M2Z Networks says it wants to provide "near ubiquitous" coverage at speeds of about 384 Kbps for downloads in the 2.1 GHz spectrum band.

A startup says it will provide free nationwide wireless access in the U.S. if it is granted a license by the Federal Communications Commission (FCC).

In papers filed with the FCC earlier this month, M2Z Networks said it wants to provide "near ubiquitous" nationwide wireless coverage at speeds of about 384 Kbps for downloads in the 2.1 Ghz spectrum band. The company called that band of spectrum, "largely fallow, unpaired, and unassigned."

One of the company's founders is John Muleta, the former head of the FCC's Wireless Telecommunications Bureau. The other co-founder is Milo Medin, who co-founded the @Home service in the mid-90s. According to the filing, the company has the backing of three venture capital firms: Kleiner Perkins Caufield & Byers, Charles River Ventures, and Redpoint Ventures.

M2Z said in its filing that, in addition to the free service at 384 Kpbs, it would offer faster service for an added free.

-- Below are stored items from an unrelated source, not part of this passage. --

Relaxed structures from a DFT study of B on Si's site next to interstitial Ni in Si (Fd-3m)

They can include metastable forms and reference structures, such as a clean host or a free molecule. Learned potentials proposed many of the starting structures, and made any amorphous part.

A periodic cell (BNiSi215, net moment 1 μB), relaxed in HSE06:
217
Lattice="16.3327 0 0 0 0 16.3327 0 -16.3327 0" pbc="T T T"
Si 11.723 -4.609 0.526
Si 14.142 -2.182 0.62
Si 6.125 -15.657 0.68
Si 11.565 -15.655 0.69
Si 0.687 -15.648 0.71
Si 3.403 -12.931 0.682
Si 8.846 -12.932 0.681
Si 14.289 -12.93 0.681
Si 0.679 -10.206 0.682
Si 6.135 -10.197 0.679
Si 11.569 -10.204 0.679
Si 3.401 -7.485 0.681
Si 8.881 -7.452 0.673
Si 14.29 -7.481 0.686
Si 0.666 -4.773 0.69
Si 6.13 -4.762 0.679
Si 3.394 -2.046 0.676
Si 8.859 -2.043 0.685
Si 4.766 -14.293 2.041
Si 10.204 -14.291 2.046
Si 2.041 -11.568 2.041
Si 7.487 -11.566 2.041
Si 12.927 -11.568 2.041
Si 4.766 -8.845 2.041
Si 10.211 -8.836 2.038
Si 15.649 -8.847 2.042
Si 2.039 -6.128 2.045
Si 7.496 -6.121 2.038
Si 12.924 -6.069 1.986
Si 4.761 -3.405 2.037
Si 10.264 -3.412 1.988
Si 15.618 -3.404 2.014
Si 7.488 -0.684 2.039
Si 12.924 -0.709 2.017
Si 15.644 -14.289 2.051
Si 2.045 -0.689 2.053
Si 3.406 -15.653 3.407
Si 8.843 -15.654 3.405
Si 14.286 -15.676 3.386
Si 0.68 -12.928 3.406
Si 6.125 -12.928 3.403
Si 11.568 -12.931 3.403
Si 3.404 -10.207 3.402
Si 8.851 -10.202 3.399
Si 14.289 -10.207 3.402
Si 0.678 -7.488 3.405
Si 6.13 -7.482 3.399
Si 11.576 -7.45 3.367
Si 3.401 -4.765 3.401
Si 8.881 -4.756 3.368
Si 14.29 -4.769 3.397
Si 0.657 -2.047 3.385
Si 6.125 -2.044 3.399
Si 11.56 -2.041 3.399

It said it would pay the U.S. government five percent of the revenues from that premium service. The slower service would be supported by advertising and, while free, would require users to purchase an inexpensive receiving device, the application states.

The company said in its filing that its free service was in the public interest and would benefit the public and spur competition.

"Grant of this Application would promote broadband deployment; yield near ubiquitous broadband access within 10 years of license grant and commencement of operation; and service the public interest, convenience and necessity," the company said in its grant application to the FCC," M2Z said in its filing.

"Consumers will benefit from the competitive spur that M2Z will provide to other broadband service providers, leading to increased innovation and competitive pricing," the company said. It also said that governmental public safety agencies could use the network for free.

M2Z said it would start the service within two years of being granted the license by the FCC. It said it would commit to covering one-third of the U.S. population within three years of starting its build-out and two-thirds of the U.S. population within five years. It pledged its service would cover 95 percent of the population within ten years.